The last and most musically inventive of these three tone poems is called Grey Galloway.  The title refers to the southwestern corner of Scotland, between Glasgow and Carlisle, a beautiful land of rolling hills and sea lochs, and yet a land which has seen much battle and bloodshed through the centuries.  The music opens with a march-like theme punctuated by brass chords, making almost Wagnerian use of the large brass section of the orchestra.  The dotted rhythm includes in its second bar a "Scotch snap", the rhythm of an eighth note followed by a dotted quarter.  There follows an extended tranquil section whose lyrical beauty brings to mind the rolling landscapes of the Galloway hills.

A skillful crescendo passage leads into a turbulent militaristic battle scene incorporating another march theme.  The effect is not unlike the battle music of Smetana's tone poem Sarka.  A contrasting quieter passage contains wailing woodwind effects not unlike the keening of the pipes.  Eventually the uproar of the battle bursts out again, leading into a final brass-heavy recall of the opening theme to round the work off.

In a later post I'll cover another important work by McEwen which doesn't really fit into my theme today because it is decidedly un-Scottish in mood.

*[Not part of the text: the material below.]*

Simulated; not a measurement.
{"formula": "La2MgZn3Al4", "space_group": "P-4m2", "property": "relaxed structure and formation energy", "method": {"name": "r²SCAN", "program": "dft", "known_error": "On alloys and other crystals with few anions or none in our tests, it missed measured formation enthalpies by 0.05 eV per atom and volumes by 1.5% on average. Its competing phases and elements may have used any of our builds. Put on one zero, their energies agreed within 0.13 meV per atom in nine of ten, but about one magnetic run in fifty ended in another state."}, "notes": ["A learned potential took the relaxation's first steps, and DFT finished it. No distortion of lower symmetry was looked for, except any that an order of spins or orbitals brings, so the crystal may be unstable against one.", "The hull is built from a list of measured and predicted phases of these elements, in the same method. Most of those were relaxed by a learned potential and then loosely by DFT, which in a few left the potential's cell as it was.", "The states at the Fermi level are averaged over about 0.1 eV.", "A label such as Zn1 counts that element's sites, in the structure's order.", "Our list of phases has no other structure of this formula, so none was compared."], "structure": {"cell": {"a": 4.328, "c": 11.105}, "sites": [["La", "2g", 0, 0.5, 0.2576], ["Mg", "1a", 0, 0, 0], ["Zn", "1b", 0.5, 0.5, 0], ["Zn", "2g", 0, 0.5, 0.6308], ["Al", "1c", 0.5, 0.5, 0.5], ["Al", "1d", 0, 0, 0.5], ["Al", "2g", 0, 0.5, 0.8558]], "relaxed_in": "r²SCAN", "before_relaxation": {"source": "a calculated one from the Alexandria database", "space_group": "P-4m2", "cell": {"a": 4.36, "c": 11.045}, "sites": [["La", "2g", 0, 0.5, 0.2573], ["Mg", "1a", 0, 0, 0], ["Zn", "1b", 0.5, 0.5, 0], ["Zn", "2g", 0, 0.5, 0.6302], ["Al", "1c", 0.5, 0.5, 0.5], ["Al", "1d", 0, 0, 0.5], ["Al", "2g", 0, 0.5, 0.8559]]}}, "values": {"formation_energy_eV_per_atom": -0.425, "energy_above_hull_meV_per_atom": 36, "cohesive_energy_eV_per_atom": 3.26, "band_gap_eV": 0.0, "states_at_fermi_level_per_eV_per_atom": 0.34, "unenhanced_sommerfeld_coefficient_mJ_per_K2_per_mol_of_atoms": 0.79, "density_g_per_cm3": 4.84, "volume_Å3_per_atom": 20.8, "magnetic_order": "none", "dimensions_of_bonding": 3, "is_polar": false, "nearest_neighbours_Å": {"Zn–Al": 2.5, "Mg–Al": 2.69, "La–Zn": 3.3}, "neighbours": {"La": "6 Zn (4 at 3.30 and 2 at 3.59 Å), 8 Al (4 at 3.31 and 4 at 3.45 Å) and 2 Mg at 3.59 Å", "Mg": "4 Al at 2.69 Å, 4 Zn at 3.06 Å and 4 La at 3.59 Å [distorted cuboctahedron]", "Zn1": "4 Al at 2.69 Å, 4 Mg at 3.06 Å and 4 La at 3.59 Å [distorted cuboctahedron]", "Zn2": "5 Al (1 at 2.50 and 4 at 2.61 Å) and 4 La at 3.30 Å", "Al1 and Al2": "4 Zn at 2.61 Å, 4 Al at 3.06 Å and 4 La at 3.45 Å [distorted cuboctahedron]", "Al3": "3 Zn (1 at 2.50 and 2 at 2.69 Å), 2 Mg at 2.69 Å and 4 La at 3.31 Å"}, "lowest_mixture_of_other_formulas": [{"formula": "LaZn2Al2", "space_group": "I4/mmm", "share_of_atoms": 0.75, "formation_energy_eV_per_atom": -0.507, "structure_is_from": "the Materials Project"}, {"formula": "LaAl2", "space_group": "Fd-3m", "share_of_atoms": 0.15, "formation_energy_eV_per_atom": -0.541, "structure_is_from": "the Materials Project"}, {"formula": "Mg", "share_of_atoms": 0.1}], "energy_above_that_mixture_meV_per_atom": 36}, "notes_on_the_results": {"notes": ["The formation energy is relative to double hcp La, hcp Mg, hcp Zn and fcc Al.", "No lower state came from starting with parallel or opposed spins."]}, "run_times": {"relaxation_and_ground_state": ["The learned potential PET-MAD, first guess at the structure, which DFT may not use (10 atoms): 10 s on 4 vCPUs (AMD EPYC).", "r²SCAN single point, 9 runs: from 10 s (10 atoms, 144 k-points, light settings) to 38 s (20 atoms, 72 k-points, spin-polarised, light settings) on 4 vCPUs (AMD EPYC), summing to 3.5 min.", "r²SCAN single point, 2 runs (20 atoms, 72 k-points, spin-polarised, light settings): 11 to 14 s each on 16 vCPUs (AMD EPYC).", "r²SCAN relaxation, 2 runs (10 atoms): 11 s (196 k-points, 5 steps) and 13 s (384 k-points, 4 steps) on 16 vCPUs (AMD EPYC).", "r²SCAN single point with band energies (10 atoms, 256 k-points, bands at 121 k-points): 10 s on 16 vCPUs (AMD EPYC).", "Together these used 31 vCPU-minutes."]}}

From McEwen I want to turn next to Hamish MacCunn.  I've heard a couple of recordings of his music which held my attention briefly.  But the first piece of his which I ever encountered is one of those remarkable works which is so ingrained in my mind that I can quite easily find myself humming it over when I haven't listened to a recording for months on end.  I'm humming it right now.

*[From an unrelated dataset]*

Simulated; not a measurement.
{"formula": "Fr2NpS4", "space_group": "I4/mmm", "property": "effective masses", "method": {"name": "r²SCAN+rVV10 without spin–orbit coupling or phonons, as the bare bands' conductivity masses, averaged over each edge's carriers at 300 K", "program": "The DFT code and BoltzTraP2 26.3.1", "known_error": "We have no test on magnets or on bands as narrow as its electrons', whose masses depend strongly on the functional, and whose real carriers often hop as small polarons."}, "notes": ["A carrier's mass is the harmonic mean over directions.", "The distance to the next band is the least at one k-point, among the states within 0.1 eV of the edge.", "The moments are held in their order, which a real crystal may have lost at 300 K. Another order, even of nearly the same energy, can halve or double a heavy mass.", "Values are capped at 50 mₑ. A heavier mass is only rough, and the interpolation's noise can make it far too light.", "In reality an actinide's 5f bands are much changed by spin–orbit coupling and by correlation, which are left out, so the figures for any edge that is made of them are only a rough guide.", "The remaining notes are on the crystal's structure and ground state.", "Nearly all the compounds of Fr from which the hull is built are copies of like elements' compounds, so a missing competing phase is likelier than usual.", "A partly filled 5f shell has several states in r²SCAN, and a calculation can end in one that is up to 0.1 eV per atom above the lowest, with another gap and another ranking of the magnetic orders.", "The ground state's moments on neptunium are the spins alone, without the orbital moments that spin–orbit coupling brings. The real moments on neptunium, and their order, may be quite different, or they may vanish.", "r²SCAN puts the filled 5f levels of neptunium too high and the empty ones too low, so the real gap may be much wider than r²SCAN's.", "The ground state's two gaps alone don't show whether spin–orbit coupling has inverted the bands.", "With spin–orbit coupling a gap in r²SCAN+rVV10 is usually too narrow, unless the bands are inverted, so it needn't be nearer the real one than the gap without.", "r²SCAN+rVV10 can choose the wrong magnetic order, or give one to a crystal that really has none."], "caution": "Some of these results are doubtful; see the notes after them.", "values": {"electron_mass_mₑ": 4.4, "electron_masses_by_direction_mₑ": {"in the ab plane": 2.9, "along c": "over 50"}, "electron_density_of_states_mass_mₑ": 9.5, "effective_density_of_conduction_states_at_300_K_per_cm3": 7.3e+20, "distance_to_the_next_conduction_band_of_its_spin_eV": 0.0, "hole_mass_mₑ": 1.5, "hole_masses_by_direction_mₑ": {"in the ab plane": 1.0, "along c": 10}, "hole_density_of_states_mass_mₑ": 3.6, "effective_density_of_valence_states_at_300_K_per_cm3": 1.7e+20, "distance_to_the_next_valence_band_of_its_spin_eV": 0.0}, "structure": {"cell": {"a": 5.188, "c": 17.448}, "sites": [["Fr", "4e", 0, 0, 0.3487], ["Np", "2a", 0, 0, 0], ["S", "4c", 0, 0.5, 0], ["S", "4e", 0, 0, 0.1397]], "relaxed_in": "r²SCAN+rVV10", "starting_structure": "a guess, made by putting other elements into another crystal's structure, with its cell estimated from like compounds, by learned potentials and a fit to DFT's volumes"}, "ground_state": {"method": "r²SCAN+rVV10", "program": "dft", "energy_above_hull_meV_per_atom": 67, "magnetic_order": "antiferromagnetic"}, "notes_on_the_results": {"notes": ["Spin–orbit coupling, which is left out, takes much of r²SCAN+rVV10's gap, so the real masses may be far from these, and even several times lighter.", "Electrons: 2.93 mₑ in the ab plane and 620 along c, with a harmonic mean of 4.38. Their density-of-states mass, with all bands and valleys, is 9.45 mₑ. At the edge's own wavevector, the next band of its spin lies 0.38 eV higher. Among the states within 0.1 eV of the edge, that vertical distance falls to zero.", "The gap of these bands, 0.49 eV, is well under HSE06's, 0.91, so their edges may be other states than the real ones, or have other shapes.", "The magnetic cell is twice as large as the crystal's primitive cell. That folds the bands, so the next band can be the same one, brought from another wavevector."]}, "run_times": {"this_property": ["r²SCAN+rVV10 single point with band energies, 6 runs (14 atoms, 200 k-points, spin-polarised): from 55 s (bands at 27 k-points) to 3.9 min (bands at 320 k-points) on 16 vCPUs, summing to 13 min.", "BoltzTraP2, band interpolation and Boltzmann transport (14 atoms, 12 bands, 674 irreducible k-points): 13 s on 4 vCPUs (AMD EPYC).", "Together these used 3.4 vCPU-hours."]}}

MacCunn's concert overture, Land of the Mountain and the Flood, declares itself Scottish by virtue of the title.  It's a line from a once-famous poem about Scotland by Sir Walter Scott, a poem I recall memorizing when I was in elementary school.

The music opens with a simple melodic idea which, in its short two-bar span, has already incorporated the characteristic "Scotch snap" rhythm.  This little melodic idea pervades much of the overture.  After a few introductory pages, a long singing tune is heard which forms the first main theme of the overture.  After some development, the opening two-bar motif returns, but in a more emphatic form which soon takes on a martial character.  With flourishes from the brasses and winds it rises to the overture's one and only really loud climax.  After that dies away, the singing melody returns and gradually leads to a joyful conclusion with brass fanfares.  It's not great, heaven-storming music, but it's full of life and jovial energy, and the themes -- as I already mentioned -- are nothing if not memorable.

None of this music incorporates such "Scottish" elements as bagpipes, folk tunes, or dance music, yet the Scottish feeling is somehow unmistakable in each of these works.  Taken purely as music, they are all definitely deserving of much more attention than they have received up until now.